Introducing: Mountain research spotlights

In December 2022 we had the pleasure of hosting a much-anticipated workshop on ‘The mountain humanities: past, present, and future pathways’. This workshop brought together a dozen scholars working on mountains across a range of disciplines including archaeology, English literature, art history, and performance studies. One of the realisations we’ve come to over the course of our project on mountains in ancient literature (and beyond) is that right now mountains are receiving more attention from researchers in the humanities than ever before. Whilst the wider field of ‘mountain studies’ has been around for a long time, we’ve increasingly come to feel that there is also a call for ‘the mountain humanities’ as a space to discuss the unique understandings of mountains which can be produced when approaching mountains through history, culture, and art as well as through geological and social scientific approaches. Exploring precisely what this field might look like was one of the intentions of our December workshop.

Talking about mountains by the sea: our ‘official mountain humanities team photo’ (with thanks to Jonathan Pitches).

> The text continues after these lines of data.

Calculated properties

Ge₂SiC [P3m1] by GFN1-xTB (tight binding) => D(E) averaged from about 0.4 eV below to about 0.4 eV above E_F 0.147 states/eV per atom
TiSiO4 [Cmmm], (010) surface, 9.4 Å film by DFT-LDA => E_surf 1.51 J m⁻²
TaNb₂P₃ [Cc] by PET-OMAD-S (machine-learned potential) => E_f -1.08 eV atom⁻¹
B₃Sb₂As [Imm2] by r2SCAN meta-GGA => average volume per atom 16.6 A^3/atom
ordered W₀.₅Mo₀.₅ [Imma], (010) surface plane, 6.7 Å thin film by DFT (PBEsol) => E_surf 3.42 J m⁻²
In3PAsSb [Imm2], (100) surface, 10.9 Å film by DFT (PBEsol) => IP 4.66 eV
ordered Zr₀.₅Ti₀.₅N [P4/mmm] by DFT (PBEsol) => D(E) averaged from about 0.4 eV below to about 0.4 eV above E_F 0.400 states/eV per atom
InAl₂N₃ [Cm] by PBEsol+D3(BJ) => harmonic average of the effective mass of holes over crystal directions 0.560 m_0
perovskite magnesium metagermanate by DFT (PBEsol) => K_0 196 GPa [measured: bulk modulus = 229 GPa (perovskite)]
LiCoF4 [P21/c] by r2SCAN+rVV10 (remark: not the ground state) => maximum local spin moment 3.055 μB [measured: ordered moment = 3.62 μB (for Co, 2 K, neutron powder diffraction)]
KHg₂ [Imma], (110) surface plane, 4.5 Å thin film by DFT (PBE) (remark: doubtful) => D(E) averaged from about 0.2 eV below to about 0.2 eV above E_F 0.573 states/eV per atom
WIrO₄ [P-42₁m], (100) surface plane, 9.2 Å thin film by DFT (PBE) => IP 5.26 eV
NaAg₃Li₄S₄ [P-43m] by PBE+D3(BJ) => Hill-averaged shear modulus G_H 17.65 GPa, E_VRH 47.75 GPa, highest Gamma-point phonon wavenumber of the calculated cell 341.9 cm-1, ΔH_mix relative to NaLiS (F-43m) and AgLiS (F-43m) 4.209 meV per atom, Poisson's ratio (Voigt–Reuss–Hill average) 0.352, aggregate compressional wave velocity V_P 4.404 km s⁻¹
ZrNbO4 [P-4m2], Y substituting for Zr, 1 in 4 by DFT (PBEsol) => D(E) averaged from about 0.4 eV below to about 0.4 eV above E_F 0.394 states/eV per atom
Pb₁₂S₁₀TeSe [C2/m] by DFT (PBE) => average volume per atom 28.0 A^3/atom
NiAl2 [P-3m1] by rSCAN => D(E) averaged from about 0.4 eV below to about 0.4 eV above E_F 0.398 states/eV per atom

According to optB88-vdW//rev-vdW-DF2, the reaction Mo(C6H6)2(g) + 6 O2(g) → Mo(s) + C6H6(g) + 6 CO2(g) + 3 H2(g) (remark: this method missed its lab check, putting depositions too far uphill) has an electronic reaction energy of -25.26 eV, a reaction free energy with each gas at 1 bar (200 °C) of -27.34 eV, a reaction free energy with each gas at 1 bar (300 °C) of -27.70 eV and a reaction free energy with each gas at 1 bar (400 °C) of -28.07 eV.
At the r²SCAN+rVV10//rev-vdW-DF2 level, the reaction Ir(MeCp)(chd)(g) + 24 H2O(g) → Ir(s) + 12 CO2(g) + 63/2 H2(g) (chd: 1,3-cyclohexadiene) (remark: this method missed its lab check, putting depositions too far uphill) shows an electronic reaction energy of 12.70 eV, a reaction free energy with each gas at 1 bar (200 °C) of -2.27 eV, a reaction free energy with each gas at 1 bar (300 °C) of -4.23 eV and a reaction free energy with each gas at 1 bar (400 °C) of -6.28 eV.
At the optB88-vdW//rev-vdW-DF2 level, the reaction 7 NiSi2(s) + Ni(CH2CHCH2)2(g) → 8 NiSi(s) + 6 SiC(s) + 5 H2(g) (remark: this method missed its lab check, putting depositions too far uphill) shows an electronic reaction energy of -6.10 eV, a reaction free energy with each gas at 1 bar (200 °C) of -8.66 eV, a reaction free energy with each gas at 1 bar (300 °C) of -8.99 eV and a reaction free energy with each gas at 1 bar (400 °C) of -9.33 eV.
According to RPBE//rev-vdW-DF2, the reaction Co(iPr-amd)2(g) + 2 SiH2Cl2(g) → CoSi2(s) + 2 CH3CCH(g) + 4 CH3CN(g) + C2H4(g) + 5 H2(g) + 4 HCl(g) (iPr-amd: N,N'-diisopropylacetamidinate) (remark: this method missed its lab check, putting depositions too far uphill) has an electronic reaction energy of 9.47 eV, a reaction free energy with each gas at 1 bar (200 °C) of -1.43 eV, a reaction free energy with each gas at 1 bar (300 °C) of -3.34 eV and a reaction free energy with each gas at 1 bar (400 °C) of -5.25 eV.
At the rev-vdW-DF2 level, the reaction Ru(CH2CHCH2)2(cod)(g) + 14 (CH3)2NNH2(g) → Ru(s) + 14 CH3NCH2(g) + 14 HCN(g) + 25 H2(g) (cod: 1,5-cyclooctadiene) (remark: this method missed its lab check, putting depositions too far uphill) shows an electronic reaction energy of 26.36 eV, a reaction free energy with each gas at 1 bar (200 °C) of -7.44 eV, a reaction free energy with each gas at 1 bar (300 °C) of -12.99 eV and a reaction free energy with each gas at 1 bar (400 °C) of -18.61 eV.
According to RPBE//rev-vdW-DF2, the reaction Rh(acac)3(g) + Al(C2H5)3(g) → RhAl(s) + 3 CH3CHO(g) + 6 C2H4(g) + 3 CO(g) (acac: acetylacetonate) (remark: this method missed its lab check, putting depositions too far uphill) has an electronic reaction energy of 4.08 eV, a reaction free energy with each gas at 1 bar (200 °C) of -4.35 eV, a reaction free energy with each gas at 1 bar (300 °C) of -5.93 eV and a reaction free energy with each gas at 1 bar (400 °C) of -7.48 eV.
According to r²SCAN+rVV10//rev-vdW-DF2, the reaction Ir(EtCp)(cod)(g) + Al(CH3CH(CH2)CH3)3(g) → IrAl(s) + cyclo[C(CCH2)CHCHCHCH](g) + 1/2 CH2CHCCH(g) + 6 CH3CCH(g) + 8 H2(g) (cod: 1,5-cyclooctadiene) (remark: this method missed its lab check, putting depositions too far uphill) has an electronic reaction energy of 19.00 eV, a reaction free energy with each gas at 1 bar (200 °C) of 6.78 eV, a reaction free energy with each gas at 1 bar (300 °C) of 4.71 eV and a reaction free energy with each gas at 1 bar (400 °C) of 2.63 eV.
According to r²SCAN+rVV10//rev-vdW-DF2, the reaction Ti(CH3)Cl3(g) + 4 Si2Cl6(g) + 2 H2(g) → TiSi2(s) + 6 SiCl4(g) + CH4(g) + 3 HCl(g) (remark: this method missed its lab check, putting depositions too far uphill) has an electronic reaction energy of 0.85 eV, a reaction free energy with each gas at 1 bar (200 °C) of -0.65 eV, a reaction free energy with each gas at 1 bar (300 °C) of -0.96 eV and a reaction free energy with each gas at 1 bar (400 °C) of -1.25 eV.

Simulation summary

Calculations on Ta4MnNb5Ni2 (C2/m) with HSE yield a mean atomic volume of 16.3 Å3/atom. With r²SCAN+D3(BJ)-ATM, we obtain for MgCdSTe (R3m) a mean atomic volume of 28.6 Å3/atom. With BLYP, we obtain for Ru2Al3 (I4/mmm) a mean atomic volume of 14.5 Å3/atom. Measurements on K2O7W2 (P21/c) find a volume of 14.36 Å³/atom (diffraction). Calculations on K2O7W2 (P21/c, No. 14) with HSE yield a mean atomic volume of 14.8 Å3/atom.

[r2SCAN meta-GGA] ThNiGe [#194]: E_form = -0.81 eV atom⁻¹
[r2SCAN+rVV10] CsMgCl3 [P63/mmc]: magnetic moment = 0.00 Bohr magnetons per atom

Our gathering was small, to enable deep discussions, and as such in no way represented the full range of people working on mountains in the humanities. Nevertheless, the gathering was emblematic of the quality and diversity of research currently being pursued in this nascent field. Over the coming weeks we will therefore be sharing ‘mountain research spotlights’ focussing on our workshop participants, including their thoughts on the mountain humanities and discussions of their work. We hope you’ll find them interesting!